I am using an older polyester fabric. In its day it was valuable for professional garments. This particular piece while in a nice light color, has flaws which I didn’t bother to cut around. I did check for grain alignment and I also kept directional alignment i.e. the waist was always at the top of the fabric.  This requires more fabric meaning I have a largish useless piece left over. I was not worried about nap.  I plan to wear these no more than twice,,, at home.  But I kept the directional alignment because I’ve seen odd results other than changes in color due to nap.  I’ve had pants legs that twisted, even though they were cut on grain; ruching like ripples along side seams and other odd drag lines.  These things were solved by recutting honoring directional alignment.  I don’t wish to even have to consider such issues.  Really, I don’t want any other results than: does copying the fish hook crotch solve my under-butt/back leg wrinkles while providing sufficient depth and width on the back crotch?  I may in the future muslin these pants without the fish hook crotch just to see what happens if I use that odd shallow back crotch curve.

 

I cut the fabric, marked darts and notches and then serged all the edges.  I’m really not sure how much handling this muslin will receive.

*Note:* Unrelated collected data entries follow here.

Computed values

O at the (10-11)[1-210] symmetric tilt grain boundary in hcp Ti, one solute atom per 0.78 nm²
functional: r2SCAN meta-GGA
remark: not checked against measurements; the host has moments that may be an artifact
free-surface segregation energy, ΔE_seg^FS, relative to interstitial solute in bulk Ti, for the lowest-energy site on either fracture surface (negative = segregation favored): -0.15 eV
| Formula | Symmetry | Theory | Calculated band gap [eV] | experimental value |
|---|---|---|---|---|
| hexagonal LiBaSb (lithium barium antimonide) | P-62m | HSEsol | 1.14 | - |
| colquiriite-type LiSrAlF₆ | - | HSE06 hybrid DFT | 9.68 | optical gap 10.4 eV (optical absorption edge) |
| chalcopyrite CuGaSe₂ | - | HSE06 hybrid DFT | 1.35 | band gap 1.73 eV (chalcopyrite, low temperature) |
| trigonal Li₂MgFeH₆ (lithium magnesium iron hydride) | P-3m1 | HSE06 hybrid DFT | 3.47 | - |
| K5Na7O6 | C2 | r2SCAN meta-GGA | 2.36 | - |
| cubic RbLuMgF₆ (rubidium lutetium magnesium fluoride) | F-43m | HSE06 hybrid DFT | 9.39 | - |
| tetragonal Li₅MnN₄ (lithium manganese nitride) | P-4m2 | HSE06 hybrid DFT | 1.88 | - |
| trigonal LaAgCdSb₂ (lanthanum silver cadmium antimonide) | P3m1 | HSE06 hybrid DFT | 0.50 | - |
| rock-salt LaSb | Fm-3m | HSE06 hybrid DFT | 0.00 | band gap 0 eV (NaCl type, a metal, no gap) |
| cubic Fe₇O₁₂ (iron oxide) | Im-3 | r2SCAN meta-GGA | 0.55 | - |
| cubic ZrIr₃B (zirconium iridium boride) | Pm-3m | GGA-PBE | 0.00 | - |
| monoclinic K₂W₃Mo₃Te₆ (potassium tungsten molybdenum telluride) | P2₁/m | r2SCAN+rVV10 | 0.00 | - |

Calculated properties

Calculations on Pd<sub>In</sub> in wurtzite indium antimonide (doped with 12.5% palladium) with DFT (r2SCAN) yield a lattice constant a of 4.573 Å, a lattice constant c of 7.529 Å, a mean distance from the doped site to its 4 nearest neighbours of 2.606 Å and a change in volume per atom of -3.371 %.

Simulation summary

Calculations on alpha-trigermanium tetranitride with G₀W₀@r2SCAN yield a computed minimum direct gap minus fundamental gap from G0W0, excluding exciton binding of 0.05 eV. With r2SCAN, we obtain for a (201̄)-oriented surface of Fe₈Al₂Si [C2/m, #12] a vacuum work function of 4.55 eV.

DFT-PBEsol predicts that the (010) surface of WMo3 in Cmmm (11.1 Å film) has a work function of 4.62 eV.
Simulation summary

r2SCAN+rVV10 run on Ti2AsTe2 (space group R-3m, rhombohedral) finished: field gradient Vzz (Ti) = -1.48 ×10²¹ V/m², field gradient's asymmetry (Ti) = 0.00, quadrupole coupling size (Ti) = 8.86 MHz, highest NQR line (Ti) = 1.90 MHz, field gradient Vzz (As) = -0.48 ×10²¹ V/m², field gradient's asymmetry (As) = 0.00
r2SCAN + spin-orbit coupling run on C22H15NOS (space group P-1) finished: valence spin splitting = 0.00 meV, valence spin splitting coefficient α = 0.00 eV Å, conduction spin splitting = 0.00 meV, conduction spin splitting coefficient α = 0.00 eV Å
Computed values

formula  space group  case  method  remark  result
kotulskite (palladium monotelluride)  -  substitutional Cl on the Te site (Cl(Te)), 1-in-24 replacement  DFT (r2SCAN)  doubtful  near-Fermi-level density of states (DOS, window half-width ≈ 0.4 eV) 0.434 states/eV per atom
Rh5Zn  P4/mmm  (101) surface plane, film 7.8 angstroms in thickness  r²SCAN+D3(BJ)-ATM  -  γ_surf 2.57 J m-2
super-Cmcm indium antimonide  -  substitutional S on the Sb site (S(Sb)) (6-fold site), 1-in-12 replacement  DFT (PBEsol)  -  ΔE_sub -0.75 eV
CuSbTi  I4/mmm  (100) surface plane, film 11.6 angstroms in thickness  DFT (r2SCAN)  -  near-Fermi-level density of states (DOS, window half-width ≈ 0.2 eV) 0.558 states/eV per atom
ordered In0.2Ga0.2Al0.6Sb  Cm  (010) surface plane, film 8.8 angstroms in thickness  DFT (PBEsol)  -  calculated bandgap 0.68 eV
MgLa2Pt3Zn4  P-4m2  -  HSE12s  -  near-Fermi-level density of states (DOS, window half-width ≈ 0.4 eV) 0.445 states/eV per atom
Ga4Mn2Sc  I4/mmm  (101) surface plane, film 4.0 angstroms in thickness  DFT (PBEsol)  -  work function Φ 4.66 eV
CuK2S4V  Fddd  (100) surface plane, film 5.3 angstroms in thickness  DFT (r2SCAN)  -  average distance from each atom to its closest neighbor 2.402 Å; film thickness t from the outermost nuclear positions 6.870 Å; min. internuclear distance 2.108 Å
L12 Rh3Ta  -  substitutional Mo on the Rh site (Mo(Rh)), 1-in-24 replacement  r²SCAN+SOC  -  near-Fermi-level density of states (DOS, window half-width ≈ 0.4 eV) 0.587 states/eV per atom
Cl6In2KLa  R3  substitutional Se on the Cl site (Se(Cl)) (site 2 of 2), 1-in-18 replacement  DFT (PBEsol)  -  net magnetic moment of the simulation cell (spin only) 1 μ_B; maximum local spin moment 0.247 μ_B
Ni4Rh  I4/m  -  hybrid DFT (HSE06)  -  net magnetic moment μ 0.85 μB per atom
CMgSbSc2  P4/mmm  neutral Mg on the Sc site (Mg(Sc)), pure-element reservoirs, 30-atom supercell  DFT (r2SCAN)  -  ΔE_f 0.89 eV
MgAl2TiO6  R3  P substituting for O (site 1 of 2), 1 in 24  DFT (PBEsol)  -  calculated electronic gap between occupied and empty levels 0.668 eV
O6RuSnSr2  C2/m  -  DFT (r2SCAN)  -  near-Fermi-level density of states (DOS, window half-width ≈ 0.4 eV) 0.293 states/eV per atom; electron spin polarization in an energy window around E_F -99.35 %; maximum local spin moment 1.450 μ_B; E_mix (ref. SrSnO3 and SrRuO3, both Imma) 52.31 meV atom⁻¹
Nb9Ta2  C2/m  -  DFT (LDA)  -  near-Fermi-level density of states (DOS, window half-width ≈ 0.4 eV) 1.355 states/eV per atom
Fe6Ga6Hf  Immm  neutral vacancy on the Ga sublattice (V(Ga)) (site 2 of 3), simulation box of 26 atoms  DFT (r2SCAN)  -  mean outward NN displacement Δr around the defect -0.028 Å; greatest distance moved by any host atom 0.084 Å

Calculated properties

## monoclinic Sr5CaGa4As8 (space group No. 5)
PBEsol results
directional harmonic mean hole mass ⟨1/m_h*⟩⁻¹: 0.197 m₀
VRH shear modulus G: 27.68 GPa
E_VRH: 69.64 GPa
highest phonon frequency at q = 0 for the cell used in the calculation: 243.8 cm⁻¹
energy of mixing ΔE_mix (reference states: Ca3Ga2As4 and Sr3Ga2As4, both in space group C2/c): -7.427 meV per atom
Hill-averaged Poisson ratio: 0.258

## trigonal ScIn2N3 (space group No. 164), -1.5% biaxial strain in the (0001) plane
GW (G₀W₀@HSE06) results
theoretical lowest direct bandgap: 2.344 eV

## tetragonal YScIn2N4 (space group No. 123), +2.4% biaxial strain in the (001) plane
MS-PBEl results
atomic volume: 13.6 Å³ per atom

## monoclinic InGaAl4N4P2 (space group No. 8)
SevenNet-l3i5 (machine-learned potential) results
atomic volume: 14.4 Å³ per atom

## tetragonal Pt4Pd3Si (space group No. 139)
BEEF-vdW results
enthalpy of formation: -0.20 eV/atom

## fct iron platinum, at 12 GPa
HSE06 results
lowest zone-center optical phonon frequency (negative if imaginary): 184.1 cm⁻¹

## cubic AuNi (space group No. 221)
HSE06 results
theoretical band gap: 0.00 eV

## Y4AsBiSb2 (space group Cmmm), -3.6% biaxial strain in the (001) plane
r2SCAN results
atomic volume: 27.6 Å³ per atom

But I do know how difficult it can be to work with a shredding seam. Immediate serging, even on a muslin, takes 5 minutes and eliminates potential headaches. I stitched all the pieces with my HV Ruby’s basting stitch.  I love how this long stitch just zooms through the process actually greatly reducing the time needed; and when necessary is easily removed. But those seams looks pretty ugly. I can see wide gaps, at least 3/8″ between one stitch and the next.  You know, basting might have an interesting decorative application.

 

I made one big change in my stitching process. Usually I stitch the inseam from hem to knee on a one to one basis. Then I ease the inseam from the knee to about 1/2″ below the crotch points.  I’ve had problems in the past with some fabrics which refused to ease between the given notches but easily fit between knee and crotch point.  I’ve begun to wonder if my laziness here contributes to the wrinkling which occurs on the inseam beginning at the knee and extending upwards.

 

Could this wrinkling result from incorrectly easing?

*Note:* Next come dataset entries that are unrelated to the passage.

Computed values

- orthorhombic InRbH2 in No. 63: r2SCAN effective mass of electrons 0.14 m₀
- trigonal InGeIrO6 in No. 163: r2SCAN effective mass of electrons 1.30 m₀
- monoclinic UPr2Ba3As6 in No. 12: r2SCAN+rVV10 effective mass of electrons 14.00 m₀
- tetragonal NpCs2S2Cl2 in No. 139: r2SCAN+rVV10 effective mass of electrons 2.80 m₀
- monoclinic Ce2Ba2O5 in No. 12: r2SCAN+U effective mass of electrons 0.81 m₀
- Zn2SnSiAs4 in I-42m: r2SCAN effective mass of electrons 0.16 m₀
- ScSbS3 in P21/m: r2SCAN+rVV10 effective mass of electrons 0.81 m₀
- rhombohedral HgBaK2Cl6 in No. 146: r2SCAN+rVV10 effective mass of electrons 1.20 m₀
- orthorhombic Bi2CdCaBa in No. 36: r2SCAN+rVV10 effective mass of electrons 0.22 m₀
- orthorhombic BaSnF6 (barium hexafluorostannate) in No. 67: r2SCAN effective mass of electrons 0.72 m₀
- monoclinic UHgCl4 in No. 15: r2SCAN+rVV10 effective mass of electrons 40.00 m₀
- monoclinic NpCuLi4O6 in No. 5: r2SCAN effective mass of electrons 11.00 m₀
- Sr3OSe2 in C2/c: r2SCAN+rVV10 effective mass of electrons 0.28 m₀
- Ba2ZnHfSe5 in Cmc21: r2SCAN+rVV10 effective mass of electrons 0.48 m₀
- triclinic C9H11O3N in No. 1: r2SCAN+rVV10 effective mass of electrons 2.80 m₀
- rhombohedral InAuS2 in No. 166: r2SCAN effective mass of electrons 0.22 m₀
- trigonal Cd2CaAs2 in No. 164: r2SCAN effective mass of electrons 0.10 m₀
- tetragonal Sr3Cs4F10 in No. 139: r2SCAN effective mass of electrons 0.56 m₀
- triclinic MnCoO4 in No. 2: r2SCAN+U effective mass of electrons 0.46 m₀
- orthorhombic C4H4N6S4Zn in No. 19: r2SCAN+rVV10 effective mass of electrons 3.20 m₀
- Ca3GaP3 in Cmce: r2SCAN effective mass of electrons 0.54 m₀
- triclinic C16H8Cl2N2O2S2 in No. 2: r2SCAN+rVV10 effective mass of electrons 2.20 m₀
- triclinic AgK2PS4 in No. 2: r2SCAN+rVV10 effective mass of electrons 1.20 m₀
- C8H8N4O2S in Cc: r2SCAN+rVV10 effective mass of electrons 6.50 m₀
- monoclinic C18H13NO in No. 15: r2SCAN+rVV10 effective mass of electrons 3.10 m₀
- orthorhombic CrSI in No. 59: r2SCAN+rVV10 effective mass of electrons 0.78 m₀
- monoclinic Sn3KBr7 in No. 12: r2SCAN+rVV10 effective mass of electrons 0.42 m₀
- orthorhombic InMnBr3 in No. 62: r2SCAN+U+rVV10 effective mass of electrons 0.56 m₀
- trigonal SbPoBr in No. 156: r2SCAN+rVV10 effective mass of electrons 0.12 m₀
- Ba2ScNpO6 in Fm-3m: r2SCAN effective mass of electrons 19.00 m₀
- Ba4CaZr5O15 in Cmmm: r2SCAN effective mass of electrons 0.58 m₀
- rhombohedral CsInC2O6 in No. 148: r2SCAN effective mass of electrons 0.89 m₀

I do want that all to ease together i.e. I don’t want to snip off even 1/8″ from either front or back inseam. So I did some pretesting and settled upon easing between the crotch point and 6″ down.  Each fabric may need the same pretesting. But look we’re not talking about a huge amount of time.  Just a few pinch and pulls after pinning from hem to 4″ above the knee.

 

During pressing, I notice that the sides are quite curvy.  I had to put the pressing hem under the side seams to press properly.  So I think that what I’m seeing as a slight curve in the pattern side is much more.  This is a concern because, I’m pretty straight on my side and then suddenly dip in at the top of the hip bone. Darts are my friend. I often increase the depth of the darts and add a second or third short dart to control volume at the waist.  I made no changes, but I do wonder how this effects the fit.  I remember that my TJ906 has straight sides, but the center back leg seams are very curvy. TJ906 situated the curve where my curve is.  I believe that the curve which TJ906 has in the center back leg has been moved/referred to the side seam in Vogue 7973 because it simply isn’t possible to put the curve in the middle of the one piece back but a curve is definitely needed for most, including my own, backsides.